NGOs seek room for South

Published September 13, 2003

UNITED NATIONS: Eminent intellectuals and leading civil society advocates who closely work with the United Nations are demanding that any move to reform the Security Council must include the emerging powers from the global South.

And that long-discussed change must not be thwarted by arguments that southern governments are undemocratic and would not truly represent their citizens, they add.

“There’s nothing that convinces the global South to be outside the big table,” Kingsley Moghalu, head of the Global Fund to Fight AIDS, Tuberculosis and Malaria, told a gathering of more than 300 NGO leaders on Wednesday.

Moghalu, a former UN spokesman for the International Tribunal for Rwanda, believes that seating large southern nations around the Council table would enhance the credibility of the body, the senior decision-making organ of the United Nations responsible for maintaining peace and security in the world.

Early this week, UN Secretary-General Kofi Annan made a strong case for reshaping the world body’s system, including increasing the permanent and non-permanent membership of the Security Council, but he did not say if the expansion would aim to include some of the world’s poor nations.

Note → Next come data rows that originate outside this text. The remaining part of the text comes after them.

Surrogate-model predictions

Crystal	Functional	Remark	Result
fcc Cu (100) on cubic ScPtSb (100)	estimated r2SCAN+rVV10	this method failed a lab check: work of separation	separation work 2.1 J/m2
trigonal Co2AlSi2 (0001) on D03 LaMg3 (111)	estimated r2SCAN+rVV10	-	separation work 3.04 J/m2
cubic AgBr (110) on cubic TiCoSb (110)	estimated r2SCAN+rVV10	-	separation work 1.62 J/m2
cubic YZn (110) on rhombohedral AlF3 (10-14)	estimated r2SCAN+rVV10	this method failed a lab check: work of separation	separation work 1.69 J/m2
cubic PbS (100) on half-Heusler ZrCoBi (100)	estimated r2SCAN+rVV10	-	separation work 1.77 J/m2
tetragonal TiAl3 (001) on cubic SnTe (110)	estimated r2SCAN+rVV10	this method failed a lab check: work of separation	separation work 1.5 J/m2
Ce (001) in contact with YPO4 (100) (zircon type)	estimated r2SCAN+rVV10	this method failed a lab check: a work of adhesion's change between two substrates	ideal work of separation (W_sep) 1.19 J/m2
β-Ta2N (0001) on cubic LaNi2 (111)	estimated r2SCAN+rVV10	-	separation work 3.3 J/m2
R-3m PdCoO2(01-15) on C2/m SrBi2O4(100)	estimated r2SCAN+rVV10	this method failed a lab check: work of separation	separation work 0.84 J/m2
hexagonal MoN (11-20) on trigonal CaI2 (0001)	estimated r2SCAN+rVV10	this method failed a lab check: work of separation	separation work 0.47 J/m2
P4/mmm TaRu(101) on P-3m1 Ta2C(01-11)	estimated r2SCAN+rVV10	-	separation work 4.25 J/m2
P4/mmm MnGa(001) on Fm-3m LiI(100)	estimated r2SCAN+rVV10	this method failed a lab check: work of separation	separation work 0.6 J/m2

“We are an organization of sovereign states,” Annan told a news conference, “but the structure of the Council has not changed. It is about time that we took the reform seriously.”

The Security Council has no permanent representation from Africa and Latin America while Asia is only represented by China. Potential candidates from the developed world include India, Indonesia, Brazil and South Africa.—Dawn/The InterPress News Service.